The conundrum for the automotive enthusiast (which, if you are reading this at The Drive, most likely includes you) is that our beloved car is not exactly environmentally friendly. Even with electric cars, hybrids, alternative fuels, new emissions-scrubbing technologies, and everything "green" you can throw at a vehicle, your car is a rolling EPA Superfund site. If we want to continue to have nice things, we need to make sure we are doing what we can to help clean up the world. Which is what Porsche is doing with a frightening amount of bees.
According to a press release, Porsche giving a new home to 25 colonies of bees in off-road area of their Leipzig factory property. Porsche has used the land as a conservation area since they acquired it in 2000. The former military site has been completely transformed back to it's natural state, and is home to many types of critters including birds, frogs, bats, insects, rabbits, wild horses, and 75 aurochs.
The bees can now do all their bee things without disturbing too many people. Plus, Porsche is going to harvest their honey, which will be used for "employee catering" at the Leipzig plant. If my German translation is correct, "employee catering" is a nice way of saying cafeteria. Though, this being Porsche, it's probably the nicest lunch room you'll ever see. Customers visiting the Leipzig plant may also get a chance to buy some Porsche honey later this year.
I can't even imagine what Porsche honey would cost. Given that you can buy 100 Porsche 911-shaped paper clips for $20 versus 5000 regular paperclips for $17 on Amazon, I would guess the honey isn't going to be cheap. But I bet it'll be some of the best honey you'll ever have.

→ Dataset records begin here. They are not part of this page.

Simulation summary

r2SCAN meta-GGA predicts that Sr5Al2Bi [I4/mcm] has a first-neighbor distance r(Al–Al) of 2.65 Å, a shortest Sr–Al bond length of 3.37 Å and a shortest Sr–Bi bond length of 3.64 Å.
Formula  Symmetry  Case  Functional  Remark  Result  experiment
CdMn2ZnS4  Pm  -  DFT-PBE  not the ground state  average nearest-neighbor distance at the 4-coordinate S site 2.450 Å  -
Ni<sub>5</sub>PdPt<sub>3</sub>Fe<sub>3</sub>  Pm  -  DFT-PBE  -  average volume per atom 13 Å^3/atom  -
Ge<sub>2</sub>CO<sub>2</sub>  I-4m2  (001) plane strained biaxially by +1%, remaining dimensions unchanged  PBE+D3(BJ)  -  lowest optical phonon frequency at Γ (imaginary shown as negative) 163.6 cm⁻¹; relative permittivity ε<sub>r</sub> (electronic contribution, averaged over directions) 5.078  -
FeB<sub>2</sub>N<sub>3</sub>  R32  AFM, alternating (10-10) planes  DFT (LDA)  -  theoretical band gap 0.0 eV  -
Sn<sub>8</sub>HgAu  C222  under uniaxial strain of -1.6% in the [100] direction  PET-MAD-S 1.6 (machine-learned potential)  -  strain energy E<sub>s</sub> 0.837 meV/atom; uniaxial tensile stress (negative in compression) -0.628 GPa  -
WHf<sub>2</sub>C<sub>3</sub>  I4/mmm  -  MACE-MPA-0 (machine-learned potential)  -  compression modulus 330 GPa  -
Si<sub>11</sub>C  Cm  -  WC  -  density of states within about 0.4 eV of the Fermi energy 0.081 states/eV per atom  -
rutile HfO2  P42/mnm  -  DFT-PBE  -  theoretical band gap 3.9 eV  HfO2 (phase not stated): band gap 5.8 eV (approximate value)
Mo<sub>3</sub>HfN<sub>4</sub>  P2/m  -  PET-MAD-S 1.6 (machine-learned potential)  -  average volume per atom 10 Å^3/atom  -
PdCoNi<sub>2</sub>  P4/mmm  -  DFT-PBE  -  lowest optical phonon frequency at Γ (imaginary shown as negative) 115.8 cm⁻¹  -
Ge5SiN8  I-4  -  PBE0@PBE  -  theoretical E<sub>g</sub> (direct) 4.543 eV  -
Nb<sub>2</sub>TaN<sub>3</sub>  P-6m2  -  MACE-MPA-0 (machine-learned potential)  -  average volume per atom 11 Å^3/atom  -
Ni<sub>3</sub>IrGe<sub>2</sub>Si<sub>2</sub>  Pm  -  DFT (LDA)  -  density of states within about 0.2 eV of the Fermi energy 0.278 states/eV per atom  -
rhombohedral SbI3  R-3  -0.5% biaxial strain in the (0001) plane  DFT-PBE  -  theoretical E<sub>g</sub> (direct) 2.032 eV  unstrained SbI3 (R-3): band gap 2.2 eV
AlPSe<sub>3</sub>  R-3  -  DFT (LDA)  doubtful: it includes the strain energy of another functional's geometry  E<sub>f</sub> -0.3 eV atom⁻¹  -
ordered Zr<sub>0.5</sub>Hf<sub>0.5</sub>O<sub>2</sub>  C2/m  -  DFT-HSE06  -  theoretical band gap 5.8 eV  -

Included in the press release was this great info-graphic about the Porsche bees.
You also might be asking "What exactly is an auroch?" Answer: it's an extinct cattle that apparently Porsche (or someone) brought back to life. (No really, it was extinct.) Porsche is doing their part to be good environmental stewards, as should we all. So get out there, recycle some stuff, save a bee, and let some extinct mammal roam around in your backyard.